AL #037: How Shadow Will Change Smart Contract Development Forever
And why smart contract developers cannot ignore L2 and appchain architecture any longer.
Thanks to Alvin Hsia for sharing some corrections.
Data availability in the context of blockchains minimally refers to being able to access transactions.
If you have access to transactions, you can recreate the state of the blockchain from an initial state or from any snapshot just by replaying them in sequence.
Transactions → Blockchain State
For the longest time, an equivalent principle for smart contracts has been to create events that support a complete reproduction of smart contract state.
E.g., if you're changing the owner of a smart contract, you should emit an event signifying it, etc.
Events → Smart Contract State
For example, this is an excerpt from Solidity Best Practices for Security:
The Graph protocol's documentation is heavily focused on building indexers using events (even though they do have a back-up option of directly parsing transaction data).
Enter Shadow
Recently funded by Paradigm, Shadow has emerged as a radical indexing solution that can inject events retroactively in smart contracts.
This is a game changer.
The immediate implications is that onchain analysts, economic simulation and risk platforms, traders and many other institutions processing smart contract data will be able to do so with more flexibility than ever.
Of course that flexibility comes at a cost of needing to learn Solidity.
Andrew Hong explained that displacing SQL may be harder than it seems.
But the more interesting second order question is what should smart contract developers do?
Is it time to remove all events?
Not so fast
While the long term picture is very clear…

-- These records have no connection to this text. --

Calculated properties

crystal	space group	functional	result
NaLa(O<sub>2</sub>)<sub>2</sub>	P-1, No. 2	HSE	computed direct gap E<sub>g</sub>^dir 5.35 eV
NaAlSnP<sub>2</sub>	P3m1, No. 156	HSE	computed direct gap E<sub>g</sub>^dir 2.03 eV
NaLi<sub>3</sub>TiTeSe<sub>3</sub>	Pnma, No. 62	HSE	computed direct gap E<sub>g</sub>^dir 2.87 eV; computed band gap with SOC 2.74 eV
IrAl	P2<sub>1</sub>3, No. 198	HSE	computed direct gap E<sub>g</sub>^dir 0.40 eV; computed band gap with SOC 0.00 eV
ScHfO<sub>3</sub>F	P2<sub>1</sub>/c, No. 14	HSE	computed direct gap E<sub>g</sub>^dir 5.49 eV
WP<sub>12</sub>O<sub>24</sub>	P-1, No. 2	HSE	computed direct gap E<sub>g</sub>^dir 4.41 eV; computed band gap with SOC 4.28 eV
BaAl<sub>2</sub>ON<sub>2</sub>	Pca2<sub>1</sub>, No. 29	HSE	computed direct gap E<sub>g</sub>^dir 2.59 eV
Tl<sub>2</sub>SiO<sub>5</sub>	Pnnm, No. 58	HSE	computed direct gap E<sub>g</sub>^dir 2.08 eV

Hf5N5Ti(100) surface (C2/m), 4.7 Å film by PBEsol → work function φ 3.37 eV
CaZn(110) surface (Pm-3m), 5.1 Å film by HSE06 → work function φ 3.06 eV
First-principles data

At the r2SCAN+rVV10 level, orthorhombic Mg₂CdZnS₄(010) in Pmn2₁ shows an IP of 6.72 eV.
At the DFT-r2SCAN level, ilmenite-type ZnMnO₃ shows a bulk modulus of 195 GPa.
According to DFT-r2SCAN, trigonal MnCoGa(101̄2) in P3̄m1 has a surface formation energy of 1.68 J m-2.
At the r2SCAN+rVV10 level, monoclinic SrP₂(211̄) in P2₁/c shows a surface formation energy of 0.79 J m-2.
According to DFT (LDA), hexagonal Nb₃Te₄ in P6₃/m has a crystallographic density D_x of 7.56 g/cm^3, a formation energy ΔE_cp relative to the most competing phases of -27 meV per atom and a density of states at the Fermi level of 0.52 per eV per atom.
According to DFT-r2SCAN, monoclinic Ho₂MgGeO₆ in P2₁/c has a shear modulus G of 103 GPa and a Young's modulus E of 260 GPa.
According to DFT-r2SCAN, Sc3Ga5O12 in Ia-3d has a calculated direct band gap of 4.23 eV and a calculated energy gap including spin-orbit interaction of 4.23 eV.
At the optB86b-vdW level, trigonal AlGeSe₃ in P3̄1m shows a net magnetic moment μ of 0.00 μB per atom.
At the r2SCAN+U level, HgNiMn2O6 in R-3 shows a V/N of 10.6 Å³/atom.
According to r²SCAN, TaCu3Po4 in P-43m (temperature: 300) has a max. principal κ_L (300 K, BTE, r2SCAN) of 3.06 W/mK, a r2SCAN-BTE orientationally averaged lattice thermal conductivity at 300 K in the isotopically pure limit of 3.07 W/mK, a four-phonon contribution to the total scattering rate of heat-carrying phonons at 300 K (BTE, r2SCAN) of 11.0 %, a phonon mean free path at 50% cumulative lattice thermal conductivity at 300 K (BTE, r2SCAN) of 64.4 nm, a lattice thermal conductivity κ_a at 300 K from r2SCAN BTE calculations of 3.06 W/mK and a b-axis κ_l at T = 300 K obtained by solving the BTE with the r²SCAN functional of 3.06 W/mK.
At the r²SCAN level, B20 rhodium germanide shows a modulus of rigidity of 52 GPa and a modulus of elasticity of 133 GPa.
According to Boltzmann transport with scattering in proportion to the density of states (r2SCAN's bands fitted to HSE06's, with spin-orbit coupling), Cs2NaNi3RhTe6 in R-3m (temperature: 300, bands: hse06, doping: 19) has a Seebeck coefficient α at 300 K for 10¹⁹ cm⁻³ electron doping with relaxation time τ ∝ 1/DOS of -358 μV/K and a S (p = 10¹⁹ cm⁻³, T = 300 K, 1/τ ∝ DOS) of 452 μV/K.
At the r2SCAN+rVV10 level, Ba6CoSc2Ta3O18 in R-3m shows a V/N of 14.0 Å³/atom.
According to r²SCAN, half-Heusler ZrPdPb has a bulk modulus of 119 GPa.
According to GGA-PBEsol, Ba13Sn5Te12 in P-3m1 has a modulus of rigidity of 18 GPa and a modulus of elasticity of 46 GPa.
According to HSE, YCrS3 in Pnma has a calculated E_g^dir of 1.15 eV and a calculated fundamental gap including spin–orbit effects of 1.14 eV.
According to r²SCAN, ZrTi5C3 in C2/m has a formation energy from the elements of -0.68 eV atom⁻¹.
According to G0W0 with spin-orbit coupling, ZnBPO in R3m has a calculated E_gap of 1.38 eV.
At the r²SCAN level, Na3BaTa4O12 in Im-3 shows a formation energy from the elements of -2.96 eV atom⁻¹.
According to r²SCAN, Ca4TlSn3 in P4/mmm has a formation energy from the elements of -0.62 eV atom⁻¹.
According to r2SCAN+rVV10, Cs3BiSe3 in P213 has a formation energy from the elements of -1.15 eV atom⁻¹.
According to r²SCAN, Hf19N18 in R-3 has a calculated E_gap of 0.00 eV.
At the Boltzmann equation in PET-MAD, on a structure that the potential relaxed and DFT didn't level, Cu4TiTe2Se2 in P-4m2 (temperature: 300) shows a mean lattice thermal conductivity κ_L at 300 K (BTE, machine learning potential) of 2.68 W/mK, a lattice contribution to the thermal conductivity at 300 K, maximum over all directions (Boltzmann transport, machine-learnt potential) of 2.71 W/mK, a LTC in the most thermally resistive direction at 300 K from the phonon Boltzmann equation with MLIP force constants of 2.62 W/mK, an anisotropy factor κ_lat(max)/κ_lat(min) at T = 300 K from the BTE with MLIP force constants of 1.03, a direction-averaged LTC in the isotopically pure limit at 300 K (MLP-based phonon BTE) of 2.69 W/mK and an avg. phonon linewidth/frequency (300 K, BTE, ML potential) of 4.03 %.
According to HSE, BaSr3OTe3 in P4/nmm has a calculated E_gap of 2.27 eV.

The short term is less so.
The first critique is centralization:
A Machiavellian read of this announcement is that Shadow would end up centralizing indexing and levying a cost once they've established a monopoly position.
I'm more optimistic.
Discussion has already started on ERC-7571 (Shadow Events), a new standard around how events could be retroactively introduced in smart contracts for the purposes of indexing.

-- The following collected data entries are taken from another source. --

Computed values

DFT (PBE) run on Ge5Pb (I-4m2, no. 119) finished: calculated band gap = 0.00 eV
DFT (PBE) run on CaO6SrTiZr (Pmm2, no. 25) finished: calculated band gap = 2.77 eV
revPBE run on AlGa3O6 (Cm, no. 8), -1.5% biaxial strain parallel to (010), zero out-of-plane strain finished: calculated band gap = 2.92 eV; vs experimental value: Al0.5Ga1.5O3 (alloy, monoclinic beta, C2/m): band gap 5.15 eV (film, XPS energy loss onset)
HSE06 hybrid DFT run on InN2Y (P4/nmm, no. 129) finished: calculated band gap = 1.66 eV
r2SCAN meta-GGA run on GeSi5W3 (Fmm2, no. 42) finished: calculated band gap = 0.00 eV
r2SCAN+rVV10 run on P2Ru (Pnnm, no. 58), cell parameters taken from RuAs2 finished: calculated band gap = 0.63 eV; vs experimental value: unstrained P2Ru (Pnnm): optical gap 0.8 eV (300 K, direct)
B3LYP run on CdTiO3 (R3c) finished: calculated band gap = 4.51 eV; vs experimental value: CdTiO3 (phase not stated): band gap 2.8 eV
DFT (PBEsol) run on AgCrO2 (P2/m, no. 10) finished: calculated band gap = 0.72 eV; vs experimental value: AgCrO2 (R-3m): band gap 1.68 eV
revPBE+U run on CuGaO2 (R3m) finished: calculated band gap = 0.00 eV; vs experimental value: CuGaO2 (phase not stated): optical gap 3.6 eV (direct absorption edge, at F and L points)
PBE+D3 run on As4GaIn3 (P-43m, no. 215), under uniaxial strain of +1.6% in the [111] direction finished: calculated band gap = 0.00 eV; vs experimental value: unstrained In0.75Ga0.25As (alloy, F-43m): band gap 0.57 eV (12 K, band-to-band photoluminescence peak)
PBE0 run on Mo3Se8W (Pmm2, no. 25), (010) biaxial strain, ε = +0.75% finished: calculated band gap = 1.93 eV
DFT-LDA run on HgCdSeTe (Pmm2), -3% biaxial strain in the (010) plane finished: calculated band gap = 0.00 eV
DFT (PBEsol) run on O12Ru2Sr6Zn (C2/m, no. 12), (001) biaxial strain, ε = +2.4% finished: calculated band gap = 0.00 eV
HSE06 hybrid DFT run on Pb2Sc2Se5 (P-3m1, no. 164) finished: calculated band gap = 0.70 eV
DFT (PBEsol) run on Al4AsP3 (P-43m, no. 215), (111) biaxial strain, ε = +1.5% finished: calculated band gap = 1.07 eV
HSE06@PBE run on CdPbO2 (P21/m), on the lattice of CdSnO2 finished: calculated band gap = 1.80 eV
HSE06@PBE run on GaInO2 (R3m, no. 160) finished: calculated band gap = 0.57 eV
HSE06 hybrid DFT run on AsCd2Cl (P3m1, no. 156), P = 1.5 GPa finished: calculated band gap = 0.00 eV
PBE+D3 run on zinc-blende GaSb (F-43m), +1.6% uniaxial strain along [001] finished: calculated band gap = 0.00 eV; vs experimental value: unstrained GaSb (zinc blende, F-43m): band gap 0.81 eV (0 K, temperature-dependent photoluminescence)
HSE06 hybrid DFT run on 2H-AlN, (0001) biaxial strain, ε = +2% finished: calculated band gap = 4.95 eV; vs experimental value: unstrained AlN (adamantine, P63mc): band gap 6.2 eV (300 K)
HSE06@PBE run on S3SeW2 (Cm, no. 8), under uniaxial strain of -0.5% in the [010] direction finished: calculated band gap = 1.35 eV
r2SCAN meta-GGA run on SeTeW, two-dimensional (2D) nanosheet finished: calculated band gap = 1.37 eV
DFT (PBE) run on Ag2O2Pd (Immm, no. 71), P = 4 GPa finished: calculated band gap = 0.00 eV
DFT-LDA run on AlLaO3 (I4/mcm, no. 140) finished: calculated band gap = 3.46 eV; vs experimental value: AlLaO3 (R-3c): band gap 5.6 eV (single crystal, optical measurement)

Hopefully this means that if shadow events prove superior in ergonomics, there should be enough competition with multiple providers supporting ERC-7571 and helping smart contract developers avoid paying monopoly profits.
Is it ready yet?
The real practical concern for smart contract developers is whether it's time to remove events from their contracts.
In the ERC-7571 discussion thread, Shadow co-founder and CTO Emily Hsia explained that not all events are going away:
In short, without a thorough event-by-event analysis of how your smart contract will be parsed by The Graph, Dune, Nansen and other consumers, it's hard to make a blanket recommendation in the short term.
The guidelines are not obvious and smaller teams will likely need to hold off if they cannot fully understand the impact on their customers and analysts looking at their code.
Nevertheless, the long term impacts of this are entirely positive and as a smart contract designer it will certainly remove some decision anxiety and improve the independence between the smart contract and indexing teams.
One of the most important considerations will be availability of deployment. While the Shadow RPC endpoint is currently on Ethereum, and the company says Base, Optimism, Arbitrum, and Polygon are coming soon, smaller L2s and app chains may be waiting longer to have Shadow show up on their networks
It's clear that smart contract developers will increasingly be affected by data availability choices of their block space.
So us smart contract designers & developers better get acquainted with modular architectures and infrastructure if we want to best serve our users.